Somewhat to our surprise, the campaign to get Virginia Delegate Bob Marshall to talk to CESJ president Norman Kurland has received expressions of interest not only from across the political spectrum in the Commonwealth, but from different countries. The general feeling seems to be that the U.S. economy, while rather rocky at present, is still — relative to the rest of the world — founded on a slightly more solid grade of quicksand than most.
Consequently, people around the globe still view the U.S. economy as something of a bellwether for the global economy. If it continues to go downhill or be operated almost exclusively for the benefit of the federal government and Wall Street, the only possible outcome is disaster. That is why we continue to push Delegate Marshall to talk to Norman Kurland.
It is, after all, difficult to see how it could possibly hurt anyone, and it might do some — or a lot of — good. Consider adding your two cents by sending Bob a brief e-mail at delegatebobmarshall [at] Hotmail [dot] com, urging him to talk to Norm at his earliest convenience. It is, after all, why we keep sending him e-mails such as the following:
February 18, 2013
Dear Mr. Marshall:
Thanks to your proposal to reform the currency for Virginia, the Commonwealth has a unique opportunity to provide an example for the rest of the country. The Old Dominion can lead the way to the restoration of a stable, asset-backed and elastic currency for the United States. This will only happen, however, if you take full advantage of the resources available to you in the form of the advice and counsel of people like Dr. Norman Bailey and Norman Kurland.
Dr. Bailey is, in fact, taking a very flattering interest in your proposal. He has, furthermore, suggested a number of improvements that could be made to make the proposal effective as a vehicle for restoring the economy. As he said in an e-mail I received this morning, “Encourage Marshall to think of the Richmond Federal Reserve as ‘Virginia's central bank’ (although its district covers more than Virginia).”

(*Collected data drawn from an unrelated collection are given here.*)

Computed values

Compound, Space group, Functional, Formation energy per atom [eV/atom], experimental value
In8Se, I4/mmm, r2SCAN+rVV10, -0.05, -
CaHgSn, P63mc, r2SCAN+rVV10, -0.63, -
Y2BiO2, I4/mmm, r2SCAN meta-GGA, -2.95, -
γ-Ti3O5, -, r2SCAN+U, -3.21, "Ti3O5 (monoclinic, C2/m): formation enthalpy -2459.1 kJ/mol, or -3.1859 eV/atom (298 K)"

Simulation summary

When the C-N pair (CO–NO) in α-alumina in R-3c (charge 0, spin 1/2, about C1 symmetry, nucleus: Al with 5 O at 1.87 to 2.00 Å and 1 C at 2.04 Å, 2.04 Å from the atom with the most spin) is calculated with PBEsol on HSE06 geometries (remark: the isotropic part lacks core polarization), the isotropic ²⁷Al HFCC is 41.6 MHz and the b(²⁷Al) = (A_∥ − A_iso)/2 is 5.74 MHz.

When interstitial Al (Al_i) in 2H-aluminum nitride (charge +2, spin 1/2, about C3v symmetry, nucleus: Al with 4 N at 1.83 to 2.21 Å and 1 Al at 2.41 Å, 2.41 Å from the atom with the most spin, mean of 3 alike) is calculated with DD-PBE0 on HSE06 geometries (remark: this charge is never the stable one; the isotropic part lacks core polarization), the isotropic ²⁷Al HFCC is -17.3 MHz and the b(²⁷Al) = (A_∥ − A_iso)/2 is 4.57 MHz.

| Crystal | Symmetry | Theory | Result |
|---|---|---|---|
| calcium zirconate | R-3c, No. 167 | r²SCAN | field gradient Vzz (Ca) 5.05 ×10²¹ V/m²; field gradient's asymmetry (Ca) 0.00; quadrupole coupling size (Ca) 4.98 MHz; highest NQR line (Ca) 1.07 MHz; field gradient Vzz (Zr) 3.16 ×10²¹ V/m²; field gradient's asymmetry (Zr) 0.00 |
| Na3Sc2SbS6 | C2/m, No. 12 | r²SCAN | field gradient Vzz (Sc) 0.47 ×10²¹ V/m²; field gradient's asymmetry (Sc) 0.05; quadrupole coupling size (Sc) 2.48 MHz; highest NQR line (Sc) 0.531 MHz; field gradient Vzz (Sb) -2.46 ×10²¹ V/m²; field gradient's asymmetry (Sb) 0.10 |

This would be a very astute political move. Since the 1930s, the regional Federal Reserve Banks have seen their power eroded and concentrated in the Federal Reserve Bank of New York and the Board of Governors in Washington, DC. The New York Fed and the Board of Governors are, as you know, more interested in financing government to benefit politicians and Wall Street than in private sector development to benefit all citizens.
Virtually the only function the regional Feds retain is research. Presenting any one of them with the opportunity to become relevant again by acting as the “central bank” of a region — as Alexander Hamilton originally proposed — would build a powerful constituency not only in Virginia, but throughout the country. The statesman (or woman) who spearheaded such an initiative would very quickly become nationally prominent with a credibility not seen since President Reagan.
Again, I urge you to call Norman Kurland at your earliest convenience to discuss the potential these ideas have to achieve your stated goals.